**Required action A**
Answer these questions from the commit on multicontrolnet support:
(i) Which file does the diff change?
(ii) Which scheduler class is loaded with from_pretrained?
(iii) What width and height are set in the call?
**Required action B**
In one or two sentences, explain what the README update in the commit on multicontrolnet support is meant to provide, according to the commit message, and what the added sentence tells readers they can do.
**Required action C**
Does each statement agree with the commit on multicontrolnet support? Reply yes or no to each and quote the words that decide it.
(i) The new value of num_inference_steps is lower than the old one.
(ii) The changed scheduler line now sets a linear beta schedule.
(iii) The pipeline is moved to the CPU.

**Document segment**
[AnimateDiff+Controlnet] Fix multicontrolnet support (#6551)

a-r-r-o-w · web-flow · commit 119d734f6ec0 · 2024-01-15T16:36:54.000+02:00
* fix multicontrolnet support

* update README with multicontrolnet example
diff --git a/examples/community/README.md b/examples/community/README.md
@@ -2989,7 +2989,7 @@ pipe = DiffusionPipeline.from_pretrained(
     custom_pipeline="pipeline_animatediff_controlnet",
 ).to(device="cuda", dtype=torch.float16)
 pipe.scheduler = DPMSolverMultistepScheduler.from_pretrained(
-    model_id, subfolder="scheduler", clip_sample=False, timestep_spacing="linspace", steps_offset=1
+    model_id, subfolder="scheduler", clip_sample=False, timestep_spacing="linspace", steps_offset=1, beta_schedule="linear",
 )
 pipe.enable_vae_slicing()
 
@@ -3005,7 +3005,7 @@ result = pipe(
     width=512,
     height=768,
     conditioning_frames=conditioning_frames,
-    num_inference_steps=12,
+    num_inference_steps=20,
 ).frames[0]
 
 from diffusers.utils import export_to_gif
@@ -3029,6 +3029,79 @@ export_to_gif(result.frames[0], "result.gif")
   </tr>
 </table>
 
+You can also use multiple controlnets at once!

**Data excerpts**
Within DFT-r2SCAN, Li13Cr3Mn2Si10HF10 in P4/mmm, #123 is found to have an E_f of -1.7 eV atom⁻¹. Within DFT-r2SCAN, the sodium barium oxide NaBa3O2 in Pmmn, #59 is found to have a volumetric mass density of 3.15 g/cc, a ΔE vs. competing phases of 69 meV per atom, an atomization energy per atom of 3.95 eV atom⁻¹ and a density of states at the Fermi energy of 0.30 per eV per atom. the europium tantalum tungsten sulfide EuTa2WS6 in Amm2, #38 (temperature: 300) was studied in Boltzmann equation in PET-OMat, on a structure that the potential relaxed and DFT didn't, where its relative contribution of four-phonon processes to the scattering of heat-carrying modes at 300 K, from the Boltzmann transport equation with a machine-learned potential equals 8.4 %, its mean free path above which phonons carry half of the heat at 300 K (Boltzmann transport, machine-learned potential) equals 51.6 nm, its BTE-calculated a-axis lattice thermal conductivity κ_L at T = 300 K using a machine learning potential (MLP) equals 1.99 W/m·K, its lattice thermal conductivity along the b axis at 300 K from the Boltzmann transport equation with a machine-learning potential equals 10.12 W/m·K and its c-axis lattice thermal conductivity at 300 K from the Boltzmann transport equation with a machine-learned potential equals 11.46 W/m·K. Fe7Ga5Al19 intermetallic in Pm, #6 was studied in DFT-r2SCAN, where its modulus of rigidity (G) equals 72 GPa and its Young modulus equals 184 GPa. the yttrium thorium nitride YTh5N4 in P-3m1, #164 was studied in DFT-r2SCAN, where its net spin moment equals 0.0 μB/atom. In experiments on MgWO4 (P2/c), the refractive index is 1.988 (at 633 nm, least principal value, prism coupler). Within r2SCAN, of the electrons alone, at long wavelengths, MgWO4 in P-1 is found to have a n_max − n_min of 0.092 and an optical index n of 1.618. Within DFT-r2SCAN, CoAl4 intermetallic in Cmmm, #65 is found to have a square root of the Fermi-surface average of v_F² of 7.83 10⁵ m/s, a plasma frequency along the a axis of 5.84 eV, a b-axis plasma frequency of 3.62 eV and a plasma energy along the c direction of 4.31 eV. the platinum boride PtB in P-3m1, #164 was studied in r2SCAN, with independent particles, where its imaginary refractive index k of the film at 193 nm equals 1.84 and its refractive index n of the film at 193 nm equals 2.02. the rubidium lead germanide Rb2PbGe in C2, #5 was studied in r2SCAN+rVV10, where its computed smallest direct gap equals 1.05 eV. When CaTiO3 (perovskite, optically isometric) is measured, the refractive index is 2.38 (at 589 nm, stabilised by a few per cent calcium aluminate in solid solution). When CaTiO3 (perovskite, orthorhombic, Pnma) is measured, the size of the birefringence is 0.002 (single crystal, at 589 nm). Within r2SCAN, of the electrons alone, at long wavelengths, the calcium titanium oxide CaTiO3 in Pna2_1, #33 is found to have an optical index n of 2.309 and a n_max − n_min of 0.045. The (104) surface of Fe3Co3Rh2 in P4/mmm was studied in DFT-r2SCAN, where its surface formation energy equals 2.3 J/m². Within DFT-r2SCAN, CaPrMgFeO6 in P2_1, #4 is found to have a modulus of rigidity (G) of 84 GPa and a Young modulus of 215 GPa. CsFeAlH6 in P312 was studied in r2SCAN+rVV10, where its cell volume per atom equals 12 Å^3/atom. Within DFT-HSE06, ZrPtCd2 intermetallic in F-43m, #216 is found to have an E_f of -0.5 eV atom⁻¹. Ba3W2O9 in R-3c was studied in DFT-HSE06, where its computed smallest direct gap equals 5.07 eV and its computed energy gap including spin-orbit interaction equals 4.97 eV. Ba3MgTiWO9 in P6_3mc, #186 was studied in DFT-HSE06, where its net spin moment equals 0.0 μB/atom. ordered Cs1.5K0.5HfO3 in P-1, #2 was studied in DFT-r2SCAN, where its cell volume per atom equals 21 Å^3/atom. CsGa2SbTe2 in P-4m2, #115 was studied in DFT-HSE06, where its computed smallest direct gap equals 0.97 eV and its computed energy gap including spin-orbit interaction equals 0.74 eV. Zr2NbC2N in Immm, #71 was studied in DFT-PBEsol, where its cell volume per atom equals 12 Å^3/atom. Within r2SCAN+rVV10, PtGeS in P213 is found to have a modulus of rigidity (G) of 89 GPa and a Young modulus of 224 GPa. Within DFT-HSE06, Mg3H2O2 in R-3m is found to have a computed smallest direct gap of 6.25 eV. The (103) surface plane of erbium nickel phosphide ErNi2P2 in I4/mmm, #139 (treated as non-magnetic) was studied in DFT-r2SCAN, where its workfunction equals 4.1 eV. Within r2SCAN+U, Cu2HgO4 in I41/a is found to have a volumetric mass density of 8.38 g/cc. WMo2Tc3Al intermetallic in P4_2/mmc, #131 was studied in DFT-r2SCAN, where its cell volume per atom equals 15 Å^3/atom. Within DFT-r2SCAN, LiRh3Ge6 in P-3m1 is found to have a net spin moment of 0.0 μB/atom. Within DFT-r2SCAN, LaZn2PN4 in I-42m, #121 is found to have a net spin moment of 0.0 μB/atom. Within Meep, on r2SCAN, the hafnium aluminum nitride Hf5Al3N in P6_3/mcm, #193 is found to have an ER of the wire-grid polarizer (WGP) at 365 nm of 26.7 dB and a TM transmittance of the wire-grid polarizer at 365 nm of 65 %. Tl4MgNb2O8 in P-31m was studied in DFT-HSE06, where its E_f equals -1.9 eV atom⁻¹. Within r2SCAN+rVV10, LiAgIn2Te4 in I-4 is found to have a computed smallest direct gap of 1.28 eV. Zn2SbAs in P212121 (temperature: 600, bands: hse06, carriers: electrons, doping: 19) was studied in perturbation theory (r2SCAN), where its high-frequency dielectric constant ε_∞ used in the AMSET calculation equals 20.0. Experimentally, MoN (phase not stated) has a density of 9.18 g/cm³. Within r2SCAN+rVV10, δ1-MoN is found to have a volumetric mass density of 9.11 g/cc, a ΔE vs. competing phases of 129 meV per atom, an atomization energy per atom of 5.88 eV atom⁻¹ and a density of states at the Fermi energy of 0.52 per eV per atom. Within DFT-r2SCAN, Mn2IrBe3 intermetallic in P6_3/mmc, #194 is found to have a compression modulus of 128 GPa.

--

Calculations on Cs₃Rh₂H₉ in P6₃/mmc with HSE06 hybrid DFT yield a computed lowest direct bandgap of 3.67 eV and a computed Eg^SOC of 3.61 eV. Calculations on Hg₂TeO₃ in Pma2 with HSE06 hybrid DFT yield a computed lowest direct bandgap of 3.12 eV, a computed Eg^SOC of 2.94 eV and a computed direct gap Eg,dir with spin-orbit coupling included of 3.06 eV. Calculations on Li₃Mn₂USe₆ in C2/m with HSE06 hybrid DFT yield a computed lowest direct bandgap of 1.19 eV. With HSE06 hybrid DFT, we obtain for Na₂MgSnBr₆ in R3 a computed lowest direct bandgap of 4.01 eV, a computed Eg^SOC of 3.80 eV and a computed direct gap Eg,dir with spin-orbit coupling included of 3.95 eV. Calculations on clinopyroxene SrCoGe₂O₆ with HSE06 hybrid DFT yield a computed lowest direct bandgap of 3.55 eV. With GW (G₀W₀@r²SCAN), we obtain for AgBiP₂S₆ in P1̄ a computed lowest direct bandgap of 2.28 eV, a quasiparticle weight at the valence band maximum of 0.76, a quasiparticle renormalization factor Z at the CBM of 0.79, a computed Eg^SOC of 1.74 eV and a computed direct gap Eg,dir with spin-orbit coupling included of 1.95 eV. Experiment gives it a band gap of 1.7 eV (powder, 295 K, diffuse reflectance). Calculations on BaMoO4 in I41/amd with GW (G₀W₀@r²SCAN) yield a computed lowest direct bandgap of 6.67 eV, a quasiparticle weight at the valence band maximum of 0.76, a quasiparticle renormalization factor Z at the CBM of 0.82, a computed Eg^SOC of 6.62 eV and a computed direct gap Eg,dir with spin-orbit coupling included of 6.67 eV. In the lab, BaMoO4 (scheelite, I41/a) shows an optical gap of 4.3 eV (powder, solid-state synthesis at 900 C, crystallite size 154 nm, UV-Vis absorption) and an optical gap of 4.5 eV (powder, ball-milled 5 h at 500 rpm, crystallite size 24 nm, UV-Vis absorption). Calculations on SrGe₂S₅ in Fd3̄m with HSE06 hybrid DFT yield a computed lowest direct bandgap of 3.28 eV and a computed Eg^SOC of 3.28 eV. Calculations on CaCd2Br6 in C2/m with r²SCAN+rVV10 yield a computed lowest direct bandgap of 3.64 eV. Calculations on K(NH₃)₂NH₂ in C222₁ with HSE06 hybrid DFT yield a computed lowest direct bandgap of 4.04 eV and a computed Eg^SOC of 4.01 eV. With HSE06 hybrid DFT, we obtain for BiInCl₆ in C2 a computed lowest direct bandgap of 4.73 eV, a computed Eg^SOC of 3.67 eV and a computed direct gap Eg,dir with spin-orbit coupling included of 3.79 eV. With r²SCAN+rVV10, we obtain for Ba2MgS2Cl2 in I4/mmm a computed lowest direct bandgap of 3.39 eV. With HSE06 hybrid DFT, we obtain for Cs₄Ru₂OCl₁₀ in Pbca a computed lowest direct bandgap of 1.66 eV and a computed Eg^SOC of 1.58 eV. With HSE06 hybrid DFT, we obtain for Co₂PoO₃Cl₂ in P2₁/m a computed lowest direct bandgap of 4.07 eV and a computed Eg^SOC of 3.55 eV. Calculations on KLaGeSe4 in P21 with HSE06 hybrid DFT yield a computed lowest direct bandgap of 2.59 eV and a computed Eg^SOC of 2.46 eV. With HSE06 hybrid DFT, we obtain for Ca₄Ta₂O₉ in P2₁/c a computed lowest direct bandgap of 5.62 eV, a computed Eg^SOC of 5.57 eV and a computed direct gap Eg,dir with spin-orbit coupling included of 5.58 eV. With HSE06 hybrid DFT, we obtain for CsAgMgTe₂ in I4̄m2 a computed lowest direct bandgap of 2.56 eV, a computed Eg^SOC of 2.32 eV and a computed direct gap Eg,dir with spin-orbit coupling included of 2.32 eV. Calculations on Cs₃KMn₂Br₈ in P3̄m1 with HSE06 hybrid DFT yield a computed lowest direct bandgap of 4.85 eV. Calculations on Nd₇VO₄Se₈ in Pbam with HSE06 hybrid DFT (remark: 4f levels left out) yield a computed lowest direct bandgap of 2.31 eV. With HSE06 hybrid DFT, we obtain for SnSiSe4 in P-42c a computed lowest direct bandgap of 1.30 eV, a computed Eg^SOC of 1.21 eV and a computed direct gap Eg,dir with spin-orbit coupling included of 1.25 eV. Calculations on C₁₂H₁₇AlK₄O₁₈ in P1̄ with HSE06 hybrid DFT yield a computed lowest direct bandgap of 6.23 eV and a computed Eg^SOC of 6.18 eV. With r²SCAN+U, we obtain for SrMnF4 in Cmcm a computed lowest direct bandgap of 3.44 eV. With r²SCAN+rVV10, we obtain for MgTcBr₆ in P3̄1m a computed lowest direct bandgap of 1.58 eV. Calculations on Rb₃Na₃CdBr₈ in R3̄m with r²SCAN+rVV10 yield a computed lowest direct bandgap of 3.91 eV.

...

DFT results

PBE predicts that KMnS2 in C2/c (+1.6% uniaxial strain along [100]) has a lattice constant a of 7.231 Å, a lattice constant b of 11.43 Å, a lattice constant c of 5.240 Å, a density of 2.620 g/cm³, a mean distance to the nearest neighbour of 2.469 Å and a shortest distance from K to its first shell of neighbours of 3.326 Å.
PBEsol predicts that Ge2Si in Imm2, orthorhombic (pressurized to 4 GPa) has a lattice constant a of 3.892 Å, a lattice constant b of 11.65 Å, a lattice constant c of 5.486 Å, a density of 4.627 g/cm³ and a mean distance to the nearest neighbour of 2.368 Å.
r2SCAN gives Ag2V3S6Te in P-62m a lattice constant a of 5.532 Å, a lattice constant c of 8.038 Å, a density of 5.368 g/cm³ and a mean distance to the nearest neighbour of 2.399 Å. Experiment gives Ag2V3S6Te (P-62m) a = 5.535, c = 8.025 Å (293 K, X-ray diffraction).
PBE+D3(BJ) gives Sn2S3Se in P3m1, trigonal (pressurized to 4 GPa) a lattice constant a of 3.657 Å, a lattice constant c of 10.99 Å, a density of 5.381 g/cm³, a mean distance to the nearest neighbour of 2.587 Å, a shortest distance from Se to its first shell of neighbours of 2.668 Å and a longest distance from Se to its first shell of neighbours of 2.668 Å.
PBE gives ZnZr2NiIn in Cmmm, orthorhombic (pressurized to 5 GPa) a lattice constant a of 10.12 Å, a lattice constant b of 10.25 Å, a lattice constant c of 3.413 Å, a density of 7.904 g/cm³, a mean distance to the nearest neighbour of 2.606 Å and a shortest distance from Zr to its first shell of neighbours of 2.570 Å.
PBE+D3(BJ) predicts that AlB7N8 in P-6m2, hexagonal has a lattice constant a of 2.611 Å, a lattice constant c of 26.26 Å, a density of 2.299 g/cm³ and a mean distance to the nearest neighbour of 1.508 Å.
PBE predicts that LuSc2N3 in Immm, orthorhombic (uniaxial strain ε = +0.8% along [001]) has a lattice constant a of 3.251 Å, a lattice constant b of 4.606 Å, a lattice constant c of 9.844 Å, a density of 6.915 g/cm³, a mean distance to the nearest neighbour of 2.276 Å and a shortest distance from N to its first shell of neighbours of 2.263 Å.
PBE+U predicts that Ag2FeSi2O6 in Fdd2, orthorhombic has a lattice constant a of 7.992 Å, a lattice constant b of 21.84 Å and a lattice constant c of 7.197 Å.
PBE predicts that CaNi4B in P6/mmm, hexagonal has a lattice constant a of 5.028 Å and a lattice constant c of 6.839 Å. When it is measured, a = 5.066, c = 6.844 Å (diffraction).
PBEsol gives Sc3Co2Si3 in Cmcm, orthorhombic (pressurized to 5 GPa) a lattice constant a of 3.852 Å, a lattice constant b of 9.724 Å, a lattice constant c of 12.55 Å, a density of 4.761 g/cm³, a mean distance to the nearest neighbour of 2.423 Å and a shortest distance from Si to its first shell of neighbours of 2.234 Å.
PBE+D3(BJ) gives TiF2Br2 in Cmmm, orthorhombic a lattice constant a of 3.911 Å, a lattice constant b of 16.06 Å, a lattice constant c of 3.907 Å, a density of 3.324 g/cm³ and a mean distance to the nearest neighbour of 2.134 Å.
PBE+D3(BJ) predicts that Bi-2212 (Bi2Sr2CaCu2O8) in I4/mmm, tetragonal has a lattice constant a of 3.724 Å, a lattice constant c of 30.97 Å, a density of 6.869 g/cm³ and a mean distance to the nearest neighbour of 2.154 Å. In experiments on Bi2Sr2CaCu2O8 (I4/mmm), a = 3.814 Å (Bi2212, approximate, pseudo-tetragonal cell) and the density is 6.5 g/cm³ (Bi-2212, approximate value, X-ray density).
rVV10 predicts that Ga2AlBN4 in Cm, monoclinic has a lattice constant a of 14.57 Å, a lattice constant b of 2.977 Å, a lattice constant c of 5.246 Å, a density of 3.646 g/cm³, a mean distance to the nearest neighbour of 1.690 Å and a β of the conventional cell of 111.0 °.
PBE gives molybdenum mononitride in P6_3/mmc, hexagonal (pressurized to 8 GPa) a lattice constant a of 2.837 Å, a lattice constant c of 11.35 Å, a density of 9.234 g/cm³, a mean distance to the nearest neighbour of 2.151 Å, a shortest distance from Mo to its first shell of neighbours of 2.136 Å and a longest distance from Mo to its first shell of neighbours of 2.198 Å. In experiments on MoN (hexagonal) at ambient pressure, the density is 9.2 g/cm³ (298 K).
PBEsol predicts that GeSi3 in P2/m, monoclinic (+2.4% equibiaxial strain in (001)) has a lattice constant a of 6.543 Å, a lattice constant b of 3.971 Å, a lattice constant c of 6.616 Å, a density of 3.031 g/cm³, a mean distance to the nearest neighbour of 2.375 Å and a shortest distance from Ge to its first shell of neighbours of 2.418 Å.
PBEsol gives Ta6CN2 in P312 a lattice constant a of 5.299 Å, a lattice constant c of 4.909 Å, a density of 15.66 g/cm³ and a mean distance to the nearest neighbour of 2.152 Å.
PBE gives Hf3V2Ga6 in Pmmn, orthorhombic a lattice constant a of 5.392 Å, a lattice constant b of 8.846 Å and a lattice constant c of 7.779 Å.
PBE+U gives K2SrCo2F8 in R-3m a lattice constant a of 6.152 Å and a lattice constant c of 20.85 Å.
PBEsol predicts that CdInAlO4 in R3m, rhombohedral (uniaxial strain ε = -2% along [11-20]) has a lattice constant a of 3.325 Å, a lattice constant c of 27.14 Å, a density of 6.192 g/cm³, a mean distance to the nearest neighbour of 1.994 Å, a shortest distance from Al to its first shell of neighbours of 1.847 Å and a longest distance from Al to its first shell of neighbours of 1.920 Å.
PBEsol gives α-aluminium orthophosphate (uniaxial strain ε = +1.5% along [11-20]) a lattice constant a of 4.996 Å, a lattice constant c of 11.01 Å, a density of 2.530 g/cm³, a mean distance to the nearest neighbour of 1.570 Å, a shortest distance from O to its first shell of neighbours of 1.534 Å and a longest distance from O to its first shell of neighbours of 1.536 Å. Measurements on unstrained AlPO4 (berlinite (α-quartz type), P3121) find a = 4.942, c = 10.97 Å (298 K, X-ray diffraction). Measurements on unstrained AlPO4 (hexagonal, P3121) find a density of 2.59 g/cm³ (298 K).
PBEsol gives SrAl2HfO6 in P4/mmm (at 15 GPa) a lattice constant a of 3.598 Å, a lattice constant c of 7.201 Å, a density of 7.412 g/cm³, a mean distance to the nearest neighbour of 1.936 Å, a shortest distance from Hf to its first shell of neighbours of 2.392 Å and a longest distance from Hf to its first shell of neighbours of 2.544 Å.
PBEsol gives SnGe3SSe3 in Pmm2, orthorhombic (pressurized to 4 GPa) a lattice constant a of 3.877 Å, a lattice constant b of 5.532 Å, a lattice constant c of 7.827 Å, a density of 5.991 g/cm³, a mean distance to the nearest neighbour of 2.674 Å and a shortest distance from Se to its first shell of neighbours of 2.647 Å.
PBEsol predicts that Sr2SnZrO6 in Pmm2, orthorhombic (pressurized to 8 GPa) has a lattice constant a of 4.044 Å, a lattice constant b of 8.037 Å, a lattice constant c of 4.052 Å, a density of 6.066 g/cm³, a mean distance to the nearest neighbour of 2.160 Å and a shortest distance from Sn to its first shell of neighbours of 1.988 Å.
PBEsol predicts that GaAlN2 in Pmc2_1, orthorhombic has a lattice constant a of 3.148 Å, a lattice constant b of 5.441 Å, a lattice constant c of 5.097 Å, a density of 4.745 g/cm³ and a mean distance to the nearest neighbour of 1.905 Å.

**Task response A**
(i) The diff changes examples/community/README.md.
(ii) The scheduler class is DPMSolverMultistepScheduler.
(iii) The width is 512 and the height is 768.

**Task response B**
The README is updated to provide a multicontrolnet example. The added sentence tells readers that they can also use multiple controlnets at once.

**Task response C**
(i) No: "num_inference_steps=12" is replaced by "num_inference_steps=20".
(ii) Yes: "beta_schedule="linear"".
(iii) No: "to(device="cuda", dtype=torch.float16)".